Directions:
Everything in the listing below must be set down again exactly.

Data:

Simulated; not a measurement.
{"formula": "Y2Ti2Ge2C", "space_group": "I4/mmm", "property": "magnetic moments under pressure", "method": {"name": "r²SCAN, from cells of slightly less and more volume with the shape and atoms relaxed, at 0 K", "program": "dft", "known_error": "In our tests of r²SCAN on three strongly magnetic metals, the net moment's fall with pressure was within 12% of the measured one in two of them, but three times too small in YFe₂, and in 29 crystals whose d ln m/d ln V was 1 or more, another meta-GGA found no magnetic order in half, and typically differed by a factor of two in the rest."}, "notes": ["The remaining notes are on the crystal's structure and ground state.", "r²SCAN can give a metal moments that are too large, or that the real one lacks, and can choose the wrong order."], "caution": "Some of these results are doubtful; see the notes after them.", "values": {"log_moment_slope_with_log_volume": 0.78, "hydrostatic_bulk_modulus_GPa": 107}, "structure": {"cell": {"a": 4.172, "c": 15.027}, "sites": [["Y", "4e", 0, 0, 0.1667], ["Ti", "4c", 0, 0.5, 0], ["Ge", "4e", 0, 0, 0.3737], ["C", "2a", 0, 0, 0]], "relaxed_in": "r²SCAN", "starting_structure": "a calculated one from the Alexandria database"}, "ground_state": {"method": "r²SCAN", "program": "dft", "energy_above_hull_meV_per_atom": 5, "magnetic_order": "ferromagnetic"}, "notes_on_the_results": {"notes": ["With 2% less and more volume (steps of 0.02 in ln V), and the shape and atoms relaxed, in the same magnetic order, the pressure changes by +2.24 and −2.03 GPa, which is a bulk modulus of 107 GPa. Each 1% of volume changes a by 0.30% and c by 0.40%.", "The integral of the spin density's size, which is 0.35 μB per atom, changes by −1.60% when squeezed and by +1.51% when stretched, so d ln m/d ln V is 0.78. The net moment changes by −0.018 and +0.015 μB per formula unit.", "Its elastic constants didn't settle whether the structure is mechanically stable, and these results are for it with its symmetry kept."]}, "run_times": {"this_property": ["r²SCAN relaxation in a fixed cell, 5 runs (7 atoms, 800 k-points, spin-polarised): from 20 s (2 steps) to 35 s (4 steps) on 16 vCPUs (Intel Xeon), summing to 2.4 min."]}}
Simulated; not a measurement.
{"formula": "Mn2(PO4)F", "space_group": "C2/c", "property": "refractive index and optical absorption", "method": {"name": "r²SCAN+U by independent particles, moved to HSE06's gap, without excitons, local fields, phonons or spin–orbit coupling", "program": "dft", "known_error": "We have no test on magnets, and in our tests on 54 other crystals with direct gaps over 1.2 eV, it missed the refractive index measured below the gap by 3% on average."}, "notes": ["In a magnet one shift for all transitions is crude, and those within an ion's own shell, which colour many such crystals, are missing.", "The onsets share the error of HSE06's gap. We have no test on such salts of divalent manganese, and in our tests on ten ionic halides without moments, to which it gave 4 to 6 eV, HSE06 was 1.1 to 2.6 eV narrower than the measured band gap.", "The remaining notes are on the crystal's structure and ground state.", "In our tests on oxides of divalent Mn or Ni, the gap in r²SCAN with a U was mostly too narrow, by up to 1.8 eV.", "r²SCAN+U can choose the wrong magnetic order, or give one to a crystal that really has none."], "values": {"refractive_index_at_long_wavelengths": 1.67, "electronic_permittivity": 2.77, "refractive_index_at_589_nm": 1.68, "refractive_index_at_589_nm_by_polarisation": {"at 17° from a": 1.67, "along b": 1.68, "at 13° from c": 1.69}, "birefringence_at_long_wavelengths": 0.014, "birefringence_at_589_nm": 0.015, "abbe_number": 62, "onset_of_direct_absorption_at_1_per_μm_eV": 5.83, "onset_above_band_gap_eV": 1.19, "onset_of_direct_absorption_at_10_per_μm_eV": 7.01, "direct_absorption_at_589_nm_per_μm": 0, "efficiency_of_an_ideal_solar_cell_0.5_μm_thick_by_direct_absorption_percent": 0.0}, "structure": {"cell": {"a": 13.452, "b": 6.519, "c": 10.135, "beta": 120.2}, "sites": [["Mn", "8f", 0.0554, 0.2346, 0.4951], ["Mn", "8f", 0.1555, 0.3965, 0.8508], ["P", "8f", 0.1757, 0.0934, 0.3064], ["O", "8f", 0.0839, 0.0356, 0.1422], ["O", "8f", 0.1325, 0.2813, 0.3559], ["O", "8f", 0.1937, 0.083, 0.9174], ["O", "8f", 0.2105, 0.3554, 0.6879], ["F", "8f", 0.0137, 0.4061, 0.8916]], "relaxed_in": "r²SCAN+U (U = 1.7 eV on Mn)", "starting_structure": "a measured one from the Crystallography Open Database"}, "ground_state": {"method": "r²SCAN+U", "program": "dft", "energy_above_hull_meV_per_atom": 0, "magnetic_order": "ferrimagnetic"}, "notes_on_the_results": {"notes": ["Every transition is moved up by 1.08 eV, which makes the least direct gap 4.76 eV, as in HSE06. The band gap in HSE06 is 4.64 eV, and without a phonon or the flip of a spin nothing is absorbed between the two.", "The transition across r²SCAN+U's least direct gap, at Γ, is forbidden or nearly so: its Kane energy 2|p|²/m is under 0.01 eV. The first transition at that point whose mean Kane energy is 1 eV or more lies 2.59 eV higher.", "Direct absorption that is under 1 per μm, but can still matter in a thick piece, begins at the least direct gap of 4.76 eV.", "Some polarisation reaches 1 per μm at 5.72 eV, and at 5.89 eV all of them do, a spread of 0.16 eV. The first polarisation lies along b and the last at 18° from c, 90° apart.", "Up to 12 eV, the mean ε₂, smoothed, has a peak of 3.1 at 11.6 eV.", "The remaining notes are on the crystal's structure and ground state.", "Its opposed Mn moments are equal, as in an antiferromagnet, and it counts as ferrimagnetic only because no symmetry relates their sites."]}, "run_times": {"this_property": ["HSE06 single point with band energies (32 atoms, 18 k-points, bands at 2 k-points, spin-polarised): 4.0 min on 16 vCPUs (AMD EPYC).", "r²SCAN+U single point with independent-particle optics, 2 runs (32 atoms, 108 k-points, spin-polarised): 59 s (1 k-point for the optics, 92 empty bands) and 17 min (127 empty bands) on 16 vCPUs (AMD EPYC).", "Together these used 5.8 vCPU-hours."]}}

Completed task:
Simulated; not a measurement.
{"formula": "Y2Ti2Ge2C", "space_group": "I4/mmm", "property": "magnetic moments under pressure", "method": {"name": "r²SCAN, from cells of slightly less and more volume with the shape and atoms relaxed, at 0 K", "program": "dft", "known_error": "In our tests of r²SCAN on three strongly magnetic metals, the net moment's fall with pressure was within 12% of the measured one in two of them, but three times too small in YFe₂, and in 29 crystals whose d ln m/d ln V was 1 or more, another meta-GGA found no magnetic order in half, and typically differed by a factor of two in the rest."}, "notes": ["The remaining notes are on the crystal's structure and ground state.", "r²SCAN can give a metal moments that are too large, or that the real one lacks, and can choose the wrong order."], "caution": "Some of these results are doubtful; see the notes after them.", "values": {"log_moment_slope_with_log_volume": 0.78, "hydrostatic_bulk_modulus_GPa": 107}, "structure": {"cell": {"a": 4.172, "c": 15.027}, "sites": [["Y", "4e", 0, 0, 0.1667], ["Ti", "4c", 0, 0.5, 0], ["Ge", "4e", 0, 0, 0.3737], ["C", "2a", 0, 0, 0]], "relaxed_in": "r²SCAN", "starting_structure": "a calculated one from the Alexandria database"}, "ground_state": {"method": "r²SCAN", "program": "dft", "energy_above_hull_meV_per_atom": 5, "magnetic_order": "ferromagnetic"}, "notes_on_the_results": {"notes": ["With 2% less and more volume (steps of 0.02 in ln V), and the shape and atoms relaxed, in the same magnetic order, the pressure changes by +2.24 and −2.03 GPa, which is a bulk modulus of 107 GPa. Each 1% of volume changes a by 0.30% and c by 0.40%.", "The integral of the spin density's size, which is 0.35 μB per atom, changes by −1.60% when squeezed and by +1.51% when stretched, so d ln m/d ln V is 0.78. The net moment changes by −0.018 and +0.015 μB per formula unit.", "Its elastic constants didn't settle whether the structure is mechanically stable, and these results are for it with its symmetry kept."]}, "run_times": {"this_property": ["r²SCAN relaxation in a fixed cell, 5 runs (7 atoms, 800 k-points, spin-polarised): from 20 s (2 steps) to 35 s (4 steps) on 16 vCPUs (Intel Xeon), summing to 2.4 min."]}}
Simulated; not a measurement.
{"formula": "Mn2(PO4)F", "space_group": "C2/c", "property": "refractive index and optical absorption", "method": {"name": "r²SCAN+U by independent particles, moved to HSE06's gap, without excitons, local fields, phonons or spin–orbit coupling", "program": "dft", "known_error": "We have no test on magnets, and in our tests on 54 other crystals with direct gaps over 1.2 eV, it missed the refractive index measured below the gap by 3% on average."}, "notes": ["In a magnet one shift for all transitions is crude, and those within an ion's own shell, which colour many such crystals, are missing.", "The onsets share the error of HSE06's gap. We have no test on such salts of divalent manganese, and in our tests on ten ionic halides without moments, to which it gave 4 to 6 eV, HSE06 was 1.1 to 2.6 eV narrower than the measured band gap.", "The remaining notes are on the crystal's structure and ground state.", "In our tests on oxides of divalent Mn or Ni, the gap in r²SCAN with a U was mostly too narrow, by up to 1.8 eV.", "r²SCAN+U can choose the wrong magnetic order, or give one to a crystal that really has none."], "values": {"refractive_index_at_long_wavelengths": 1.67, "electronic_permittivity": 2.77, "refractive_index_at_589_nm": 1.68, "refractive_index_at_589_nm_by_polarisation": {"at 17° from a": 1.67, "along b": 1.68, "at 13° from c": 1.69}, "birefringence_at_long_wavelengths": 0.014, "birefringence_at_589_nm": 0.015, "abbe_number": 62, "onset_of_direct_absorption_at_1_per_μm_eV": 5.83, "onset_above_band_gap_eV": 1.19, "onset_of_direct_absorption_at_10_per_μm_eV": 7.01, "direct_absorption_at_589_nm_per_μm": 0, "efficiency_of_an_ideal_solar_cell_0.5_μm_thick_by_direct_absorption_percent": 0.0}, "structure": {"cell": {"a": 13.452, "b": 6.519, "c": 10.135, "beta": 120.2}, "sites": [["Mn", "8f", 0.0554, 0.2346, 0.4951], ["Mn", "8f", 0.1555, 0.3965, 0.8508], ["P", "8f", 0.1757, 0.0934, 0.3064], ["O", "8f", 0.0839, 0.0356, 0.1422], ["O", "8f", 0.1325, 0.2813, 0.3559], ["O", "8f", 0.1937, 0.083, 0.9174], ["O", "8f", 0.2105, 0.3554, 0.6879], ["F", "8f", 0.0137, 0.4061, 0.8916]], "relaxed_in": "r²SCAN+U (U = 1.7 eV on Mn)", "starting_structure": "a measured one from the Crystallography Open Database"}, "ground_state": {"method": "r²SCAN+U", "program": "dft", "energy_above_hull_meV_per_atom": 0, "magnetic_order": "ferrimagnetic"}, "notes_on_the_results": {"notes": ["Every transition is moved up by 1.08 eV, which makes the least direct gap 4.76 eV, as in HSE06. The band gap in HSE06 is 4.64 eV, and without a phonon or the flip of a spin nothing is absorbed between the two.", "The transition across r²SCAN+U's least direct gap, at Γ, is forbidden or nearly so: its Kane energy 2|p|²/m is under 0.01 eV. The first transition at that point whose mean Kane energy is 1 eV or more lies 2.59 eV higher.", "Direct absorption that is under 1 per μm, but can still matter in a thick piece, begins at the least direct gap of 4.76 eV.", "Some polarisation reaches 1 per μm at 5.72 eV, and at 5.89 eV all of them do, a spread of 0.16 eV. The first polarisation lies along b and the last at 18° from c, 90° apart.", "Up to 12 eV, the mean ε₂, smoothed, has a peak of 3.1 at 11.6 eV.", "The remaining notes are on the crystal's structure and ground state.", "Its opposed Mn moments are equal, as in an antiferromagnet, and it counts as ferrimagnetic only because no symmetry relates their sites."]}, "run_times": {"this_property": ["HSE06 single point with band energies (32 atoms, 18 k-points, bands at 2 k-points, spin-polarised): 4.0 min on 16 vCPUs (AMD EPYC).", "r²SCAN+U single point with independent-particle optics, 2 runs (32 atoms, 108 k-points, spin-polarised): 59 s (1 k-point for the optics, 92 empty bands) and 17 min (127 empty bands) on 16 vCPUs (AMD EPYC).", "Together these used 5.8 vCPU-hours."]}}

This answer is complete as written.